EXCERPTED PASSAGE:
BEGIN

Cricket Australia is gearing up to test what three of its Big Bash League clubs might fetch on the open market, even though last week’s pushback from New South Wales and Queensland has slowed the broader privatisation plan.

First things first – what is actually up for grabs?
The states do not own their BBL teams outright; CA holds all eight licences, while each state operates a 30-year lease – we’re now 15 years into that term. CA’s draft model lets states sell between 49% and 75% of their stakes to outside investors, with Victoria and NSW also allowed to move on 100% of their second sides if they wish.

Todd Greenberg, the CA chief executive, said only a few days ago that privatisation “was inevitable”, yet he conceded the original idea of floating all eight clubs together is now “not an option”. Instead, CA will try a staggered approach: Melbourne Renegades, Perth Scorchers and Hobart Hurricanes will be dangled in front of potential buyers, largely to discover what sort of valuation the market places on them. A full sales process remains some way off.

Victoria, Western Australia and Tasmania are happy to press ahead with that next step. South Australia have not ruled out selling the Adelaide Strikers but would rather watch how the first deals play out before deciding. NSW and Queensland, though, are holding firm – and for noticeably different reasons.

Why the split among the states?
Queensland’s stance centres on cultural rather than financial worries. Brisbane Heat officials argue that outside money could lessen community links and, in time, weaken pathways for local talent. One QLD official, speaking privately, said, “We’re not against investment; we’re against losing control.”

NSW’s position looks more commercial. The state believes it can self-fund the Sydney Sixers and Thunder by tapping into domestic partners and internal reserves. They also fear that if they hand over majority equity now they will forgo future revenue streams once the Big Bash, or a revised T20 tournament, rebounds in value.

Greenberg has tried to hose down concerns, stressing that under a 49% sale model investors would have “no say in cricket decision-making”. Should a state off-load more than 50%, the new owners would gain a genuine seat at the table, but still “only as one voice among eight”, the CA boss noted last week.

How would the money flow?
The cash split is reasonably straightforward on paper: sell 49% and the state pockets a lump sum while retaining outright control of the remaining 51%. Future profits would then be shared proportionally between state and investors. In return CA would tip in an agreed slice of the total sales pool to each participating state. Australia’s board hopes that mix of upfront funds and longer-term revenue security will tempt at least five of the eight stakeholders.

Is there appetite in the market?
Several private-equity groups and a sprinkling of IPL owners have already kicked the tyres. An executive from one global sports fund told ESPN* recently, “Australia’s time zones are awkward, but the Big Bash brand is still strong.” (Company name withheld at their request.) Whether that interest turns into hard offers above AUD 30-40 million per club – roughly the figure CA floated during early talks – remains the unknown.

What’s next?
Expect CA to issue formal information packs for the Renegades, Scorchers and Hurricanes before the end of winter. If the numbers look healthy, Adelaide may follow soon after. NSW and Queensland are unlikely to budge this year, but Greenberg hinted the door will stay open: “This will take time. We’d rather get it right than do it all at once.”

A messy, staggered sale is hardly ideal, yet the alternative is no sale at all, and CA clearly believes external capital is the best route to freshen up a competition that, while still popular, has slipped behind rival T20 leagues. As one state chief executive admitted off the record, “We’re all feeling the squeeze – broadcast money only stretches so far.”

END

INSTRUCTIONS TO FOLLOW:
According to the text on the Big Bash League privatisation plan, how long is the lease under which each state operates its team?

STUDY MATERIAL:
BEGIN

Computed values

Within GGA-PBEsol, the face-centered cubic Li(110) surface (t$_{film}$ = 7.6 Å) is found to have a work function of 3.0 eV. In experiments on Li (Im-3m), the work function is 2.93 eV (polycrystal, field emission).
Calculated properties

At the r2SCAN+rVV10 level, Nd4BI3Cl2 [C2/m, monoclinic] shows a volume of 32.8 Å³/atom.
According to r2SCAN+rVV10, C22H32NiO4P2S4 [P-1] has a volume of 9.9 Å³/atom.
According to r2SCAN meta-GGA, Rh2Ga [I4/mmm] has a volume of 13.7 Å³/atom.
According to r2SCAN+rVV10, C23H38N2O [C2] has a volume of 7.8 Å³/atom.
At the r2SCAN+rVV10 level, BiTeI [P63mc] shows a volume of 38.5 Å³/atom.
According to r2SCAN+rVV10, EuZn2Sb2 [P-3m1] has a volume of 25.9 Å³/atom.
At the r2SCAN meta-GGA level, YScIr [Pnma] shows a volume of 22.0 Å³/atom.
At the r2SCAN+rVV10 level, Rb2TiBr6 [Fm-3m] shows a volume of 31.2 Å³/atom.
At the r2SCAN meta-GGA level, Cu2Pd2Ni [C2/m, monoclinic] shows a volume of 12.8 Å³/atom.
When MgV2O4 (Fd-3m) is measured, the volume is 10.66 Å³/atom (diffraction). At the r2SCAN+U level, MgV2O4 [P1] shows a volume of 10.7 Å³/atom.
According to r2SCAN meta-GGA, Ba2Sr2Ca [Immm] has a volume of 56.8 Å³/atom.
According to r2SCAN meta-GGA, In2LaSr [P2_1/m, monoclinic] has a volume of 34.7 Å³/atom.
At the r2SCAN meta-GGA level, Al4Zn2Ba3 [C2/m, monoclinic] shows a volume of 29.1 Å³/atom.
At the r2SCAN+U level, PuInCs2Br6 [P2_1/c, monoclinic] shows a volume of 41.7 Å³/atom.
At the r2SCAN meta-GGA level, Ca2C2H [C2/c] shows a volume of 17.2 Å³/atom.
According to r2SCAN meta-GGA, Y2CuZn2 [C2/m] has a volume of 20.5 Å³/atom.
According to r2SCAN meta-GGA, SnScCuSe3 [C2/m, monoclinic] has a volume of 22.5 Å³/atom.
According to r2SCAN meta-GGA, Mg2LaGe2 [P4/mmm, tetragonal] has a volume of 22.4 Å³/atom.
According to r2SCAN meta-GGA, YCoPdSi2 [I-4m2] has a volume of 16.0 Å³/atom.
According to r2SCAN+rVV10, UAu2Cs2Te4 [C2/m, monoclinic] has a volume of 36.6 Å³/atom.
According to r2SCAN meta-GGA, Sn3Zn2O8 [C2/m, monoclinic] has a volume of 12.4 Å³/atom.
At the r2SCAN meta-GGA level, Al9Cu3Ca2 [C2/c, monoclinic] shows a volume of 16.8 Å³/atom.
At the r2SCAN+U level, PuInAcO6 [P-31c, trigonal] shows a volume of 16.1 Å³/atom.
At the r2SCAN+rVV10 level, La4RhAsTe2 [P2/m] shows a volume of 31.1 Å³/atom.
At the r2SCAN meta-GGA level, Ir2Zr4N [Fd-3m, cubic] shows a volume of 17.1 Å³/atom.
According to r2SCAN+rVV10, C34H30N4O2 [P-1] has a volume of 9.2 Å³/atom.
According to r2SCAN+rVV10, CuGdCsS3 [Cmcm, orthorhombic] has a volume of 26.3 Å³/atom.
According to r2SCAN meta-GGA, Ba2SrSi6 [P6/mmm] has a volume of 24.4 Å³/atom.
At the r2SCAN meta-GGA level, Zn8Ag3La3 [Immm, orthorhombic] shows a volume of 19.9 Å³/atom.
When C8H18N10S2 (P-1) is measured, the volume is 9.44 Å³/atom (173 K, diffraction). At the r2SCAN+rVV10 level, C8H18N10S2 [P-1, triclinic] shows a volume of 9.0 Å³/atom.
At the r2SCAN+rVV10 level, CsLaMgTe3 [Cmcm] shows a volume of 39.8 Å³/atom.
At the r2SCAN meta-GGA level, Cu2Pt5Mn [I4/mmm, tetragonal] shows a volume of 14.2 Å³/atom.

END

RESULT BELOW:
30 years